A climate-neutral EU

SFIF's 2040 goal: A 30 per cent increase in the Swedish forest-based sector’s contribution to global climate improvement to 122 million tonnes a year

Photo: Martinsons byggarbetare går i sara kulturhus

Biogenic carbon originates from organic matter and is part of the natural carbon cycle, in which plants absorb carbon dioxide (CO2) through photosynthesis. While CO2 is the same molecule irrespective of where it comes from, on a systems level, there is a considerable difference between carbon released from fossil sources and that released from biogenic sources.

Carbon from fossil sources has been trapped under ground for millions of years, and when it is released, it immediately increases the CO2 concentration in the atmosphere. This is not the case for biogenic CO2 that originates from sustainably grown biomass because the carbon that is released is equivalent to the amount of carbon the organic matter has previously absorbed.

Sweden’s forest-based industries fully support the EU’s 2030 and 2050 climate goals. Currently, the Swedish forest-based sector’s contribution to global climate improvement is equivalent to offsetting 93 million tonnes of CO2 annually, including forest growth and wood-based products.

This impact is a combination of the net carbon absorption of Swedish forests, the reduction of fossil emissions in the sector’s production value chains, and the further reduction of emissions when wood-based products are used as substitutes for fossil-based alternatives, such as cement, steel, plastic, and fossil fuel combustion.
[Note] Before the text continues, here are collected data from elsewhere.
DFT results

ScBN2 (No. 160), at the lattice parameters of InBN2; HSE06; theoretical energy gap 3.51 eV
Ca2TiCrO6 (No. 123); PET-OMat-S (machine-learned potential); mean atomic volume 11.4 Å³ per atom
silica (No. 180), at 10 gigapascals; TPSS; mean atomic volume 13.1 Å³ per atom; vs experiment: SiO2 (P6222) at ambient pressure: volume = 13.23 Å³/atom (diffraction)
Ag3Cu2In (No. 187); PBE; mean atomic volume 17.0 Å³ per atom
In2ScAlN4 (No. 6); PBEsol; ⟨d_NN⟩ (Sc site, 4-fold coordination) 2.095 Å
Lu2HfSiO7 (No. 8); PBE; theoretical energy gap 4.42 eV
blue gold (AuIn2), +1% equibiaxial strain in (001), other strain components zero; PBEsol+D3(BJ); electronic density of states near the Fermi level (within about 0.2 eV) 0.343 states/eV per atom; average band velocity magnitude at E_F 11.40 10⁵ m/s; energy relative to the unstrained structure 2.518 meV/atom; mean in-plane stress σ_∥ (positive = tensile) 1.774 GPa
IrSi2 (Fm-3m), +2.4% uniaxial strain along [001]; optB88-vdW; theoretical energy gap 0.00 eV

Al4GeC4 (P6_3mc)
functional: r²SCAN+rVV10
calculated Eg^dir: 1.89 eV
DFT results

Ru3CoPt2Ni2 (space group Pmmm) | PBEsol | density 14.20 g/cm³ | mean distance to the nearest neighbour 2.588 Å | lattice constant a 3.721 Å | lattice constant b 3.757 Å | lattice constant c 7.274 Å | mean distance from the Ru site to its 12 nearest neighbours 2.626 Å
Ag<sub>3</sub>Ga<sub>2</sub>BiSe<sub>6</sub> (space group C2/m) | r2SCAN | density 7.270 g/cm³ | mean distance to the nearest neighbour 2.695 Å | lattice constant a 6.772 Å | lattice constant b 11.73 Å | lattice constant c 6.970 Å | β of the conventional cell 109.0 °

First-principles data

Within ωB97M(2)//PBE0-D3(BJ), the gas-phase reaction SiH3(NEt2) + H2O → SiH2(NEt2)(OH) + H2 (remark: not checked against measurements; the barrier from the reactants' complex may be much higher) is found to have a Δ‡H (one step, 298 K, from separated reactants) of 128.6 kJ/mol.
Computed values

formula; space group; system; functional; volume [Å³/atom]
trigonal Ga3NP2; #156; -; DFT-PBEsol; 17.1
BaSrTiSnO6; F-43m; -; DFT-PBE; 13.7
monoclinic MoReS4; #6; -; PBE+D3(BJ); 17.0
monoclinic WTiV2O8; #12; +4.5% [100] uniaxial strain; DFT-PBE; 10.8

DFT results

* Y2ScIrIn3Sn2 in No. 38: LDA (remark: doubtful: it includes the strain energy of another functional's geometry) E_form -0.66 eV per atom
Calculated properties

compound & symmetry & case & method & result & measured \\
\hline
monoclinic ordered Mg$_{0.5}$Hg$_{0.5}$O$_5$ & C2/m & - & PBEsol & volume 11 Å^3/atom & - \\
gray selenium (Se) & - & +6.75% shear strain between [1-100] and [0001] & HSE06 & calculated minimum vertical band gap 0.982 eV & unstrained Se (P3221): smallest direct gap = 1.95 eV (at an unstated temperature) \\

- InGa<sub>2</sub>PAs<sub>2</sub> [P3m1]: r2SCAN calculated E<sub>gap</sub> 0.51 eV
- stishovite (SiO2) [P42/mnm], at 5 GPa: revPBE+D3(BJ) calculated E<sub>gap</sub> 5.63 eV; vs experiment: SiO2 (P42/mnm) at ambient pressure: optical gap = 8.75 eV (single crystal, 290 K, optical absorption threshold)
- InAl<sub>2</sub>P<sub>2</sub>As [Imm2]: GW (G0W0 from PBEsol) calculated E<sub>gap</sub> 1.80 eV
- PbSi<sub>7</sub>C<sub>8</sub> [P3m1]: GFN1-xTB (tight binding) calculated E<sub>gap</sub> 1.35 eV
- BaCa<sub>2</sub>Sb<sub>2</sub> [P-3m1]: HSE06@PBE calculated E<sub>gap</sub> 1.72 eV
- GaBP<sub>2</sub> [R3m]: PBE0@PBE calculated E<sub>gap</sub> 1.79 eV
- MgGeSi2O6 [R3]: PBE calculated E<sub>gap</sub> 3.57 eV
- Pb<sub>2</sub>SnTiO<sub>6</sub> [P4mm], at a pressure of 12 GPa: LDA calculated E<sub>gap</sub> 1.69 eV
- ordered CdS<sub>0.75</sub>Se<sub>0.25</sub> [P3m1], at a pressure of 4 GPa: HSE06@PBE calculated E<sub>gap</sub> 1.72 eV
- Y4Sb2Te3 [P-43m]: HSE06 calculated E<sub>gap</sub> 0.47 eV
- In<sub>4</sub>YSc<sub>3</sub>N<sub>8</sub> [P3m1]: revTPSS calculated E<sub>gap</sub> 0.72 eV
- wurtzite SiC: PBE calculated E<sub>gap</sub> 2.31 eV; vs experiment: band gap = 3.3 eV (2H, indirect)
- AlMoN<sub>2</sub> [P6<sub>3</sub>/mmc]: AM05 calculated E<sub>gap</sub> 0.00 eV
- PtPdTe<sub>4</sub> [P2<sub>1</sub>/c], +2.4% [001] uniaxial strain: mBJ calculated E<sub>gap</sub> 0.00 eV
- YAlTaNbO8 [P2], +1% uniaxial strain along [010]: PBE0@PBE calculated E<sub>gap</sub> 6.00 eV
- hexagonal La<sub>2</sub>O<sub>3</sub> [P-3m1], (0001) in-plane biaxial strain of +2%: PBE+SOC calculated E<sub>gap</sub> 3.64 eV; vs experiment: unstrained La2O3 (P-3m1): band gap = 6.0 eV (indirect, approximate)
- alpha-Zn<sub>3</sub>V<sub>2</sub>O<sub>8</sub>: PBE0 calculated E<sub>gap</sub> 4.99 eV; vs experiment: band gap = 2.96 eV (powder, UV-vis absorption edge with integrating sphere)
- In<sub>6</sub>WO<sub>12</sub> [R-3], (0001) in-plane biaxial strain of +0.75%: HSE06@PBE calculated E<sub>gap</sub> 3.65 eV
- CaBe<sub>2</sub>As<sub>2</sub> [P-3m1], +1% [0001] uniaxial strain: HSE06@PBE calculated E<sub>gap</sub> 1.39 eV
- Tl<sub>2</sub>Ga<sub>2</sub>SeTe<sub>3</sub> [Fmm2]: LDA (remark: doubtful: the gap is so narrow that the bands may be crossed or inverted) calculated E<sub>gap</sub> 0.09 eV
- BeZnO<sub>2</sub> [P3m1], (0001) in-plane biaxial strain of +0.75%: WC calculated E<sub>gap</sub> 2.10 eV
- In<sub>4</sub>O<sub>4</sub>SeS [P-6m2], (0001) in-plane biaxial strain of +0.5%: PBE0 calculated E<sub>gap</sub> 0.73 eV
- β-LaSc<sub>3</sub>B<sub>4</sub>O<sub>12</sub> [R32]: HSE06 calculated E<sub>gap</sub> 6.52 eV
- TiTaSe<sub>4</sub> [P-3m1]: LDA (VWN) calculated E<sub>gap</sub> 0.00 eV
Computed values

Within r²SCAN, the point defect O$_\text{i}$[0] in Ga$_4$Ni$_3$Sr$_3$ (R3m, #160) (30-atom supercell, referenced to the pure elements) is found to have an E$_f$ of -3.74 eV.

Within r2SCAN+rVV10, a neutral Pd vacancy in TiPdNi4 (F-43m) (24-atom cell, from the pure elements) is found to have an E$_f$ of 2.62 eV.

The point defect Rh$_\text{Al}$[0] (site 5 of 6) in Al$_6$Ir$_3$Rh (P3m1, #156) (30-atom supercell, referenced to the pure elements) was studied in vdW-DF2, where its E$_f$ equals 1.85 eV.

A neutral Ir-on-Y antisite in Y3Ir2In4 (P-6) (27-atom cell, from the pure elements) was studied in vdW-DF-cx (remark: doubtful: it includes the strain energy of another functional's geometry), where its E$_f$ equals 3.58 eV.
Simulation summary

We ran r²SCANh on CaMgVI6 (P312) (+1% biaxial strain in the (0001) plane) and found that its net magnetization is 0.3 μ_B/atom.
When HfZnS2O (Cc, no. 9) is calculated with r2SCAN (remark: doubtful), the average electron effective mass is 0.71 m_0.
We ran LDA on GaAlNAs (R3m) and found that its volume is 16 Å³/atom.
When CsNa2LaCl6 (R3) is calculated with r²SCAN+D3(BJ)-ATM, the heat of formation is -2.4 eV/atom.
When ordered PbZnS0.5Te1.5 (Pm, no. 6) is calculated with LDA, the lowest optical phonon frequency at Γ (imaginary shown as negative) is 32.94 1/cm.
When perovskite MgGeO3 (Pnma) is calculated with HSE06, the theoretical lowest direct bandgap is 5.080 eV. As measured, MgGeO3 (Pbca) has an optical gap of 5.68 eV (polycrystal, 295 K, diffuse reflectance).
We ran r²SCAN+D3(BJ) on H4SnNCl3 (R3, no. 146) (under 3 GPa pressure) and found that its volume is 17 Å³/atom.
When BeMgPH (P3m1, no. 156) is calculated with PET-OMAD-S (machine-learned potential), the volume is 12 Å³/atom.
When ZrW2AlC2 (P63/mmc) is calculated with PBEsol, the heat of formation is -0.4 eV/atom.
When BiSc2O2 (I4/mmm, no. 139) is calculated with HSE06, the volume is 17 Å³/atom.
We ran PBEsol on Ni3W (P6_3/mmc, no. 194) and found that its bulk elastic modulus is 268 GPa.
We ran SevenNet-0 (machine-learned potential) on TiSi2O6 (P-31m, no. 162) and found that its volume is 9 Å³/atom.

Given that approximately 65 per cent of Sweden’s wood products are sold on the EU Single Market, a significant proportion of the climate benefit is experienced beyond Sweden, benefiting the entire Union.

Steps towards this goal include:

  • Increased annual carbon sequestration in forests and the introduction of BECCS/CCU.
  • Increased annual substitution by replacing fossil materials.
  • Progress towards zero fossil emissions from Sweden’s forest industries.

To achieve this, a supportive policy framework is needed that seeks to:

  • Maintain a strong focus on fossil emission reduction measures.
  • Keep biogenic and fossil emissions separate in reporting and policy objectives.
  • Reflect the full climate benefit of sustainably managed forests and wood-based products by recognising carbon sink and substitution effects as equally important.
  • Acknowledge the key contribution of renewable materials by setting a substitution goal for materials.
  • Initiate a broad debate, including all relevant stakeholders, on EU climate policy setup after EU ETS.
  • Introduce sustainability criteria for products, including those based on fossil resources or those with a fossil footprint.
  • Stimulate voluntary investment in BECCS/BECCU.
  • Ensure that carbon removal and its incentives cannot be used to avoid fossil emission reductions.
  • Establish a science-based definition for renewable carbon that clearly acknowledges its key characteristics compared to fossil carbon.